● **WHAT IS BEING ASKED**: According to the blog text, at which venue did the writer and Mr S join friends for a twenties-themed evening on New Year's Eve?

● **TEXT SECTION**:
All well and good – gave the poor copy editor a bit of headache – but I thought it was all finished. Now, the poor translators are going through exactly the same thing. Jacqueline and her translator are trying different rural Dutch dialects and choosing which sounds best. Professor M who is working on Jack in German, is struggling with the eccentric spelling of the dialect. He emailed to ask what an ‘ersey mistake’ is – (it’s an easy mistake to make…)
It’s a very strange feeling to be taking a week or so off writing (agent Stan has Fred) while knowing that other people are busily working on Mr R. I think they are all in need of some of Curtis’s jitterbug cider.
I love living in Dorset
For the first time in about a decade, I spent New Year’s Eve in London rather than in Dorset. Mr S and I joined friends at Wilton’s Music Hall for a twenties-themed evening of decadence, opera and burlesque, instead of the usual fireside supper at my parents’ cottage.
Mr S and I dancing...
It was very different to last year, when I’d just signed with agent Stan and was about to embark on the edits for ‘Mr R’. Stan was planning on submitting the manuscript in February and we were all hopeful that it would find a home. So much has happened in the past year: from getting an agent, to selling ‘Mr R’ at auction, signing foreign rights deals and meeting so many amazing people involved in the publishing process. And, I can’t quite believe that 2010 is the year that I’m really going have a book published. It still doesn’t feel real.
Thank you for reading this blog and for your lovely comments, and I wish you all the very best for a wonderful 2010!
Mr S and I have been in London this week. It’s always hard to find the writing groove in London. There is one desk in the flat. It’s sloped. Like, if one placed one’s macbook on said desk, it would slide off and crash onto the floor. There is a table. With one comfy chair. I got the table and comfy chair on Monday. By Tuesday Mr S claimed his back was sore and stole back comfy chair, while I harrumphed around the flat, seeking out spots to write. Tried the sofa. Rubbish. Tried my dad’s old leather chair. Rubbish. Sat outside. Neighbour’s dog, yap-yapped. Sat on the bed in the basement. Rubbish.
Yesterday saw agent Stan who was in London on ‘business’ involving the Celtic/ Arsenal match. He was in the company of his teenage son, and so was marginally better behaved. And I do mean marginally. I don’t think I’ve ever had a meeting with Stan which did not involve the pub and several pints of Guinness/ G and Ts. Also, probably not a coincidence that both Mr S and I started the day very stuck. We cursed Stan, considered phoning him to shout and berate him, until we remembered that his phone was ‘broken’ (dropped in one pint of Guinness too many) and no longer receives calls. So, we bowed to that time honoured writer’s custom: we had a good fight and then went out for lunch time margaritas.

● **DATASET EXCERPT**:

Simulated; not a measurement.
{"material": "Fm-3m Al(100) on Cmcm ScSi(010)", "family": "joints between two conductors", "design": {"substrate": "ScSi", "film": "Al", "fit": 1}, "method": "One abrupt interface between two stoichiometric slabs in vacuum, at 0 K, with the film strained to the substrate. Indices are on the axes of each space group's standard setting. Each crystal was relaxed beforehand in r²SCAN+rVV10 in VASP. The learned potential PET-MAD ranked its faces and endings, and with D3 chose the arrangement, and but for magnetic metals and some other magnets set the film's thinning and inner displacements and each slab's far face, which DFT holds as they are. r²SCAN+rVV10 in our DFT code (PAW, 480 eV, dipole correction) relaxed up to 6 Å on each side of the interface, and the same atoms of each slab alone, for up to three pairs of endings. The values are those of the pair with the highest work of separation less the cost of its two cuts, which is the potential's less what the bare slabs gain in DFT.", "check_against_measurements": {"summary": "The works were compared with published values for 30 pairs. The 6 pairs of solid elements, whose values rest on estimated surface energies, were 0.27 J/m² off (root mean square), but the 24 of a metal on a carbide, nitride or boride, mostly measured as liquid drops and then raised by 28% (the median by which the solid metals' calculated surface energies exceed their liquids' measured surface tensions), were 1.3 J/m² too high on average, and their differences hardly beat predicting none (1.15 against 1.26 J/m²). The work functions of 41 faces, nearly all of elements, were 0.31 eV off, and 0.11 eV too low on average. Works between other compounds, and the distance, are unchecked. About a fifth of the library was added after this comparison: most of its magnets, ordered alloys and semimetals, every crystal of over 24 atoms, and those with Pr, Nd or a noble gas.", "properties": {"work of separation": {"bar": "missed, with an error in a change of 1.18 J/m², against a bar of 0.45 and 1.44 for predicting no change", "least_change_taken_as_resolved": "1.45 J/m²"}, "contact potential": {"bar": "missed, with an error in a change of 0.41 eV, against a bar of 0.30 and 0.82 for predicting no change", "least_change_taken_as_resolved": "0.45 eV"}}}, "warnings": ["Nothing tests how far the two crystals would react in time, or whether this interface could be grown. Other faces, endings or oxygen contents can give very different values."], "substrate": {"formula": "ScSi", "space_group": "Cmcm", "lattice_lengths_A": [3.986, 9.885, 3.663], "face": "(010)", "cells_in_the_ending": 1, "outer_planes_before_relaxing": "Sc, Si at 0.6 Å, Si at 2.2 Å, Sc at 2.8 Å", "on_the_relaxed_bare_face": "each element's outermost atom lies at a depth of 0.0 Å for Sc and 0.4 Å for Si", "bare_work_function_eV": 2.64}, "film": {"formula": "Al", "space_group": "Fm-3m", "lattice_lengths_A": [3.978, 3.978, 3.978], "face": "(100)", "cells_in_the_ending": 1, "outer_planes_before_relaxing": "Al, Al at 2.0 Å", "note": "The lattice lengths are the unstrained crystal's, and the bare levels the strained film's.", "bare_work_function_eV": 4.35}, "fit": "13 cells of Al(100) on 7 of ScSi(010), with [012] along [201], in 102.2 Å² and 162 atoms; the film is strained by +0.8% and −1.4% in the plane and +0.5% along its normal", "values": {"work_of_separation_J_per_m2": 1.8, "shortest_distance_across_A": 2.62, "contact_potential_eV": 1.71}, "standard_errors": {}, "definitions": {"work_of_separation_J_per_m2": "The energy to part the interface into two relaxed slabs, with the film still strained.", "shortest_distance_across_A": "The shortest distance between an atom of the substrate and one of the film.", "contact_potential_eV": "The film's work function less the substrate's, on the bare faces that join."}, "search": ["the learned potential PET-MAD, with D3's dispersion, relaxed 32 placings, and has a work of separation of 2.14 J/m² for this one", "ScSi ends, before relaxing and in one cell of its face, in Sc, Si at 0.6 Å, Si at 2.2 Å, Sc at 2.8 Å"], "other_endings": [], "bonding": "shortest distance across 2.62 Å (Al–Si, the film's atom first); contacts within 1.17 times their covalent radii and 0.7 Å of both atoms' shortest: Al–Si 2.0 per nm² at 2.62 Å, Al–Sc 20.5 per nm² at 2.76–3.34 Å", "structure": {"cell_A": [[3.663, 7.972, 0.0], [-10.989, 3.986, 0.0], [0.0, 0.0, 38.4]], "symbols": "Sc Si Si Sc Sc Si Si Sc Sc Si Si Sc Sc Si Si Sc Sc Si Si Sc Sc Si Si Sc Sc Si Si Sc Sc Si Si Sc Sc Si Si Sc Sc Si Si Sc Sc Si Si Sc Sc Si Si Sc Sc Si Si Sc Sc Si Si Sc Sc Si Si Sc Sc Si Si Sc Sc Si Si Sc Sc Si Si Sc Sc Si Si Sc Sc Si Si Sc Sc Si Si Sc Al Al Al Al Al Al Al Al Al Al Al Al Al Al Al Al Al Al Al Al Al Al Al Al Al Al Al Al Al Al Al Al Al Al Al Al Al Al Al Al Al Al Al Al Al Al Al Al Al Al Al Al Al Al Al Al Al Al Al Al Al Al Al Al Al Al Al Al Al Al Al Al Al Al Al Al Al Al", "substrate_atoms": 84, "positions_from_the_learned_potential_A": [[-6.42, 3.99, 6.76], [-4.58, 5.98, 7.21], [-6.42, 5.98, 8.8], [-4.58, 7.97, 9.39], [-6.41, 5.98, 11.55], [-4.58, 3.99, 12.13], [-6.41, 3.99, 13.72], [-4.58, 5.98, 14.3], [-6.41, 3.99, 16.5], [-4.57, 5.97, 17.1], [-6.41, 5.92, 18.75], [-4.57, 7.97, 19.28], [-6.42, 7.98, 6.76], [-4.58, 9.97, 7.21], [-6.42, 9.97, 8.8], [-8.25, 3.99, 9.39], [-6.41, 9.96, 11.55], [-4.58, 7.97, 12.13], [-6.41, 7.97, 13.72], [-4.58, 9.96, 14.3], [-6.4, 7.96, 16.51], [-4.59, 9.97, 17.1], [-6.47, 9.94, 18.69], [-8.39, 4.0, 19.2], [-2.75, 3.99, 6.76], [-0.92, 5.98, 7.21], [-2.75, 5.98, 8.8], [-0.92, 7.97, 9.39], [-2.75, 5.98, 11.55], [-0.92, 3.99, 12.13], [-2.75, 3.99, 13.72], [-0.92, 5.98, 14.3], [-2.74, 4.01, 16.45], [-0.91, 5.99, 17.08], [-2.68, 6.0, 18.71], [-0.83, 8.07, 19.21], [-2.75, 7.98, 6.76], [-4.58, 2.0, 7.21], [-2.75, 9.97, 8.8], [-4.58, 3.99, 9.39], [-2.75, 9.96, 11.55], [-0.92, 7.97, 12.13], [-2.75, 7.97, 13.72], [-4.58, 1.99, 14.3], [-2.76, 7.98, 16.51], [-4.62, 2.01, 17.04], [-2.75, 10.02, 18.76], [-4.44, 3.97, 19.2], [-10.08, 3.99, 6.76], [-8.25, 5.98, 7.21], [0.91, 1.99, 8.8], [-8.25, 7.97, 9.39], [0.92, 1.99, 11.55], [-8.24, 3.99, 12.13], [-10.07, 3.99, 13.72], [-8.24, 5.98, 14.3], [-10.08, 3.96, 16.45], [-8.2, 5.96, 17.04], [0.89, 1.97, 18.48], [-8.32, 7.88, 19.22], [0.91, 3.99, 6.76], [2.74, 5.98, 7.21], [0.91, 5.98, 8.8], [2.74, 7.97, 9.39], [0.92, 5.98, 11.55], [-8.24, 7.97, 12.13], [0.92, 3.99, 13.72], [-8.24, 9.96, 14.3], [0.93, 3.99, 16.45], [2.73, 5.97, 17.08], [0.92, 5.98, 18.7], [2.7, 8.04, 19.16], [0.91, 7.98, 6.76], [-0.92, 2.0, 7.21], [-2.75, 1.99, 8.8], [-0.92, 3.99, 9.39], [-2.75, 1.99, 11.55], [2.75, 7.97, 12.13], [0.92, 7.97, 13.72], [-0.92, 1.99, 14.3], [0.9, 7.97, 16.45], [-0.92, 1.99, 16.95], [-2.72, 2.02, 18.48], [-0.86, 3.91, 19.16], [-3.03, 9.16, 31.64], [-4.58, 7.94, 29.61], [-3.03, 9.16, 27.59], [-4.58, 7.94, 25.57], [-2.95, 9.2, 23.67], [-4.58, 7.94, 22.03], [-0.21, 8.85, 31.64], [-1.76, 7.63, 29.61], [-0.21, 8.86, 27.59], [-1.73, 7.61, 25.58], [-0.15, 8.84, 23.51], [-1.91, 7.58, 21.72], [-1.06, 0.58, 31.64], [1.06, 7.32, 29.61], [-1.06, 0.58, 27.59], [1.06, 7.33, 25.55], [-1.01, 0.6, 23.42], [1.05, 7.31, 21.48], [-9.23, 4.25, 31.64], [-7.11, 11.0, 29.61], [-9.23, 4.26, 27.59], [-7.13, 11.05, 25.57], [-9.21, 4.31, 23.5], [-6.96, 11.01, 21.43], [-6.41, 3.95, 31.64], [-4.3, 10.7, 29.61], [-6.41, 3.95, 27.59], [-4.29, 10.72, 25.59], [-6.42, 3.95, 23.54], [-4.22, 10.57, 21.58], [-3.59, 3.64, 31.64], [-5.14, 2.42, 29.61], [-3.59, 3.64, 27.59], [-5.12, 2.42, 25.59], [-3.61, 3.58, 23.52], [-5.13, 2.32, 21.46], [-0.77, 3.34, 31.64], [-2.32, 2.11, 29.61], [-0.77, 3.34, 27.59], [-2.31, 2.09, 25.53], [-0.82, 3.31, 23.43], [-2.37, 2.08, 21.1], [-8.94, 7.01, 31.64], [0.49, 1.8, 29.61], [-8.94, 7.02, 27.59], [0.48, 1.82, 25.53], [-9.01, 7.03, 23.52], [0.53, 1.84, 21.1], [-6.13, 6.71, 31.64], [-7.68, 5.48, 29.61], [-6.13, 6.71, 27.59], [-7.7, 5.48, 25.6], [-6.21, 6.67, 23.68], [-7.68, 5.59, 21.47], [-3.31, 6.4, 31.64], [-4.86, 5.18, 29.61], [-3.31, 6.4, 27.59], [-4.86, 5.15, 25.6], [-3.29, 6.31, 23.67], [-4.93, 5.3, 21.62], [-0.49, 6.09, 31.64], [-2.04, 4.87, 29.61], [-0.49, 6.1, 27.59], [-2.02, 4.82, 25.58], [-0.49, 6.06, 23.53], [-2.2, 4.84, 21.47], [2.33, 5.79, 31.64], [0.78, 4.56, 29.61], [2.33, 5.79, 27.59], [0.77, 4.57, 25.55], [2.32, 5.83, 23.53], [0.78, 4.57, 21.51], [-5.85, 9.47, 31.64], [-7.4, 8.24, 29.61], [-5.85, 9.47, 27.59], [-7.42, 8.26, 25.58], [-5.87, 9.58, 23.67], [-7.27, 8.28, 21.75]], "relaxed_positions_A": [[-6.42, 3.99, 6.76], [-4.58, 5.98, 7.21], [-6.42, 5.98, 8.8], [-4.58, 7.97, 9.39], [-6.41, 5.98, 11.55], [-4.58, 3.99, 12.13], [-6.41, 3.99, 13.72], [-4.58, 5.98, 14.3], [-6.41, 3.99, 16.51], [-4.57, 5.97, 17.1], [-6.41, 5.93, 18.73], [-4.58, 7.97, 19.26], [-6.42, 7.98, 6.76], [-4.58, 9.97, 7.21], [-6.42, 9.97, 8.8], [-8.25, 3.99, 9.39], [-6.41, 9.96, 11.55], [-4.58, 7.97, 12.13], [-6.41, 7.97, 13.72], [-4.58, 9.96, 14.3], [-6.41, 7.97, 16.51], [-4.59, 9.97, 17.1], [-6.47, 9.95, 18.7], [-8.37, 4.0, 19.22], [-2.75, 3.99, 6.76], [-0.92, 5.98, 7.21], [-2.75, 5.98, 8.8], [-0.92, 7.97, 9.39], [-2.75, 5.98, 11.55], [-0.92, 3.99, 12.13], [-2.75, 3.99, 13.72], [-0.92, 5.98, 14.3], [-2.74, 4.01, 16.47], [-0.91, 5.98, 17.1], [-2.69, 6.0, 18.71], [-0.84, 8.07, 19.22], [-2.75, 7.98, 6.76], [-4.58, 2.0, 7.21], [-2.75, 9.97, 8.8], [-4.58, 3.99, 9.39], [-2.75, 9.96, 11.55], [-0.92, 7.97, 12.13], [-2.75, 7.97, 13.72], [-4.58, 1.99, 14.3], [-2.75, 7.97, 16.51], [-4.61, 2.01, 17.04], [-2.74, 10.01, 18.73], [-4.45, 3.97, 19.22], [-10.08, 3.99, 6.76], [-8.25, 5.98, 7.21], [0.91, 1.99, 8.8], [-8.25, 7.97, 9.39], [0.92, 1.99, 11.55], [-8.24, 3.99, 12.13], [-10.07, 3.99, 13.72], [-8.24, 5.98, 14.3], [-10.08, 3.96, 16.47], [-8.21, 5.96, 17.05], [0.89, 1.96, 18.5], [-8.32, 7.88, 19.23], [0.91, 3.99, 6.76], [2.74, 5.98, 7.21], [0.91, 5.98, 8.8], [2.74, 7.97, 9.39], [0.92, 5.98, 11.55], [-8.24, 7.97, 12.13], [0.92, 3.99, 13.72], [-8.24, 9.96, 14.3], [0.93, 3.99, 16.47], [2.74, 5.97, 17.09], [0.91, 5.98, 18.71], [2.7, 8.04, 19.18], [0.91, 7.98, 6.76], [-0.92, 2.0, 7.21], [-2.75, 1.99, 8.8], [-0.92, 3.99, 9.39], [-2.75, 1.99, 11.55], [2.75, 7.97, 12.13], [0.92, 7.97, 13.72], [-0.92, 1.99, 14.3], [0.9, 7.97, 16.47], [-0.91, 1.99, 16.97], [-2.72, 2.02, 18.5], [-0.86, 3.91, 19.18], [-3.03, 9.16, 31.67], [-4.58, 7.94, 29.63], [-3.03, 9.16, 27.61], [-4.58, 7.94, 25.62], [-2.97, 9.2, 23.7], [-4.58, 7.94, 22.02], [-0.21, 8.85, 31.67], [-1.76, 7.63, 29.63], [-0.21, 8.86, 27.61], [-1.72, 7.62, 25.62], [-0.16, 8.85, 23.56], [-1.87, 7.6, 21.77], [-1.06, 0.58, 31.67], [1.05, 7.32, 29.63], [-1.06, 0.58, 27.61], [1.07, 7.33, 25.58], [-1.01, 0.6, 23.46], [1.05, 7.32, 21.51], [-9.23, 4.25, 31.67], [-7.12, 11.0, 29.63], [-9.23, 4.26, 27.61], [-7.14, 11.04, 25.6], [-9.21, 4.31, 23.54], [-6.98, 11.0, 21.46], [-6.41, 3.95, 31.67], [-4.3, 10.7, 29.63], [-6.41, 3.95, 27.61], [-4.31, 10.72, 25.64], [-6.42, 3.95, 23.6], [-4.24, 10.6, 21.65], [-3.59, 3.64, 31.67], [-5.14, 2.42, 29.63], [-3.59, 3.64, 27.61], [-5.12, 2.42, 25.63], [-3.62, 3.59, 23.56], [-5.15, 2.34, 21.49], [-0.78, 3.34, 31.67], [-2.33, 2.11, 29.63], [-0.78, 3.34, 27.61], [-2.31, 2.1, 25.57], [-0.82, 3.32, 23.48], [-2.39, 2.09, 21.1], [-8.95, 7.01, 31.67], [0.49, 1.8, 29.63], [-8.95, 7.02, 27.61], [0.48, 1.81, 25.57], [-9.0, 7.03, 23.57], [0.56, 1.83, 21.1], [-6.13, 6.71, 31.67], [-7.68, 5.48, 29.63], [-6.13, 6.71, 27.61], [-7.7, 5.48, 25.63], [-6.19, 6.68, 23.71], [-7.67, 5.58, 21.51], [-3.31, 6.4, 31.67], [-4.86, 5.18, 29.63], [-3.31, 6.4, 27.61], [-4.85, 5.15, 25.64], [-3.29, 6.33, 23.7], [-4.92, 5.27, 21.67], [-0.5, 6.09, 31.67], [-2.05, 4.87, 29.63], [-0.49, 6.1, 27.61], [-2.02, 4.84, 25.6], [-0.48, 6.07, 23.57], [-2.19, 4.86, 21.5], [2.32, 5.79, 31.67], [0.77, 4.56, 29.63], [2.32, 5.79, 27.61], [0.76, 4.56, 25.59], [2.31, 5.83, 23.57], [0.78, 4.56, 21.54], [-5.85, 9.47, 31.67], [-7.4, 8.24, 29.63], [-5.85, 9.47, 27.61], [-7.44, 8.25, 25.62], [-5.87, 9.55, 23.69], [-7.29, 8.27, 21.78]], "largest_force_eV_per_A": 0.028}, "run_times": ["structure search with the learned potential PET-MAD and D3 (162 atoms): 123 s on 16 vCPUs (Intel Xeon).", "r²SCAN+rVV10 relaxation of a slab in our DFT code, 3 runs (78 to 162 atoms): 41 to 167 s each on 16 vCPUs (AMD EPYC).", "r²SCAN+rVV10 single point of a slab in our DFT code, 3 runs (78 to 162 atoms): 31 to 257 s each on 16 vCPUs (AMD EPYC)."]}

● **RESPONSE TO THE TASK**: Wilton's Music Hall